_Action item_. Below is a transcript about deleting a key from a search tree. For each of the following statements, say whether it agrees with the transcript, answering yes or no and quoting the exact words that decide it. 1. When the deleted node has one child, that child takes over the place the deleted node had. 2. In the running example with five nodes, the case of two children would come up only if the key five were deleted. 3. The predecessor of the key three is two.

_Text for analysis_.
Right so for starters, maybe we're trying to delete the key two from our
running example search tree. So the first thing we need to do is figure out where it
is. So, there are three possibilities for the number of children that a node in a
search tree might have and might have zero children that might have one child
it might have two children, corresponding to those three cases that the deletion
pseudo-code will also have three cases. So, let's start with the happy case where
there's only zero children like in this case where deleting the key 2
from the search tree. Then of course, we can, without any reservations just delete
the node directly from the search tree, Nothing can go wrong, there's no children
depending on that node. Then there is the medium difficult case. This is where. The
node containing k has one child. An example here would be, if we wanted to
delete five from the search tree so the medium case is also not too bad. All you
got to do is splice out the node that you want to delete. That creates a hole in the
tree but then that node, deleted node's unique child assumes the previous position
of the deleted node. I can make a nerdy joke about Shakespeare right here but I'll
refrain. For example, in our five node search tree if we wanted to, let's say we
haven't actually deleted two out of this one, if we wanted to delete the five. The
five when we take it out of the tree that would leave a hole but then we just
replace the position previously held by five by it's unique child four. And if you
think about it that works just fine in the sense of that preserves the search tree
property. Remember the search tree property says that everything in say, a
right subtree has to be bigger than everything in the nodes key, so we've made
four the new right child of three but four and any children that it might have were
always part of 3's right subtree so all that stuff has got to be bigger than three
so there's no problem putting four and possibly all of its descendants. as the
right child of three. The search tree property is in fact retained. So, the
final difficult case then is when the node being deleted has both of its children,
has two children. So, in our running example with five nodes, this would only
transpire if you wanted to delete the root, you want to delete the key three
from the tree. The problem, of course, is that, you know, you can try ripping out
this node from the tree but then, there's this hole and it's not clear that it's
going to work to promote either child. Into that spot. You might stare at our
example search tree and try to understand what would happen if you try to bring one
up to be the root or if you try to bring five up to be the root. Problems would
happen, that's what would happen. This is an interesting contrast to when we faced the
same issue with heaps. Because the heap property in some sense is perhaps less
stringent, there we didn't have an issue. When we wanted to delete something with
two children, we just promoted the smaller of the two children assuming we wanted to
export and extract them in operation. Here, we're going to have to work a little
harder. In fact this is going to be really neat trick. We're going to do something
that reduces the case of two children to the previously solved cases of zero or one
children. So here's a very sneaky way we identify a node to which we can apply
either the case zero or the case one operation. What we're going to do is we're
going to. Start from k and we're going to compute k's predecessor. Remember, this is
the next smallest key in the tree. So, for example, the predecessor of the key three
is two. That's the next smallest key in the tree. In general, let's call case
predecessor l. Now, this might seem complicated. We're trying to implement one
tree operation and with deletion and all of a sudden we're invoking a different
tree operation predecessor which we covered a couple of slides ago. And to
some extent you're right you know, delete, this is a nontrivial operation.

_Information supplied_.

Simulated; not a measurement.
{"formula": "Rb2Ce2MgSe6", "space_group": "C2/m", "property": "effective masses", "method": {"name": "r²SCAN+rVV10 without spin–orbit coupling or phonons, as the bare bands' conductivity masses, averaged over each edge's carriers at 300 K", "program": "The DFT code and BoltzTraP2 26.3.1"}, "notes": ["A carrier's mass is the harmonic mean over directions.", "The distance to the next band is the least at one k-point, among the states within 0.1 eV of the edge.", "A density-of-states mass gives the effective density of states at 300 K, and can lie under the conductivity mass where a band isn't parabolic.", "Values are capped at 50 mₑ. A heavier mass is only rough, and the interpolation's noise can make it far too light.", "Coordinates of k are in the reciprocal axes of the conventional cell.", "The remaining notes are on the crystal's structure and ground state.", "r²SCAN leaves the 4f electron of trivalent Ce at the Fermi level, which can make an insulator a metal. A partly filled 4f shell has several states in r²SCAN, and a calculation can end in one that is up to 0.1 eV per atom above the lowest.", "The gap in r²SCAN+rVV10 is typically 20 to 30% too narrow, by our tests."], "caution": "Some of these results are doubtful; see the notes after them.", "structure": {"cell": {"a": 7.175, "b": 12.385, "c": 8.367, "beta": 106.47}, "sites": [["Rb", "4g", 0, 0.1661, 0], ["Ce", "4h", 0, 0.3335, 0.5], ["Mg", "2c", 0, 0, 0.5], ["Se", "4i", 0.2636, 0, 0.3103], ["Se", "8j", 0.2286, 0.1647, 0.6915]], "relaxed_in": "r²SCAN+rVV10", "starting_structure": "a calculated one from the Alexandria database"}, "values": {"electron_mass_mₑ": "over 50", "electron_masses_by_direction_mₑ": {"along b": "over 50", "along a": "over 50", "normal to the ab plane": "over 50"}, "electron_density_of_states_mass_mₑ": 28, "effective_density_of_conduction_states_at_300_K_per_cm3": 3.7e+21, "conduction_bottom_at": "zone-boundary point k = (0, 0, 0.5)", "distance_to_the_next_conduction_band_eV": 0.0, "hole_mass_mₑ": 2.8, "hole_masses_by_direction_mₑ": {"along b": 1.8, "along a": 2.2, "normal to the ab plane": 15}, "hole_density_of_states_mass_mₑ": 6.9, "effective_density_of_valence_states_at_300_K_per_cm3": 4.5e+20, "valence_top_at": "Γ", "distance_to_the_next_valence_band_eV": 0.0}, "ground_state": {"method": "r²SCAN+rVV10", "program": "dft", "energy_above_hull_meV_per_atom": 68, "magnetic_order": "none"}, "notes_on_the_results": {"notes": ["The conduction band comes within 0.02 eV of its bottom at Γ too.", "Electrons, whose edge lies at the zone-boundary point k = (0, 0, 0.5): 81 mₑ along b, 87 along a and 4100 normal to the ab plane, with a harmonic mean of 120. Their band comes within 0.02 eV of that edge at Γ, where the gap counts as direct. Their density-of-states mass, with all bands and valleys, is 27.7 mₑ. At the edge's own wavevector, the next band lies 0.07 eV higher. Among the states within 0.1 eV of the edge, that vertical distance falls to zero.", "HSE06 puts a band edge in another valley, so the masses may differ from these.", "The conduction band may be cerium's 4f, which r²SCAN misplaces.", "The remaining notes are on the crystal's structure and ground state.", "Its Ce comes out tetravalent, with no moment, which is doubtful in a compound without N, O, F or Cl: in our tests Ce was trivalent in all 30 such compounds that had a gap and a measured structure, though most of their formulas ask for that. So the real crystal, if it exists, may have moments on Ce, and then a narrower gap or none, whatever the method's usual error."], "on_the_method": {"known_error": "We have no test on bands as narrow as its electrons', whose masses depend strongly on the functional, and whose real carriers often hop as small polarons."}}, "run_times": {"this_property": ["r²SCAN+rVV10 single point with band energies, 6 runs (11 atoms, 24 k-points): from 13 s (bands at 55 k-points) to 38 s (bands at 258 k-points) on 16 vCPUs, summing to 2.5 min.", "r²SCAN+rVV10 single point with band energies (11 atoms, 24 k-points, bands at 2 k-points): 42 s on 4 vCPUs (Intel Xeon).", "BoltzTraP2, band interpolation and Boltzmann transport (11 atoms, 19 bands, 642 irreducible k-points): 38 s on 4 vCPUs (Intel Xeon).", "Together these used 45 vCPU-minutes."]}}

_Answer to the exercise_.
1. Yes: "deleted node's unique child assumes the previous position of the deleted node".
2. No: "this would only transpire if you wanted to delete the root, you want to delete the key three from the tree".
3. Yes: "the predecessor of the key three is two".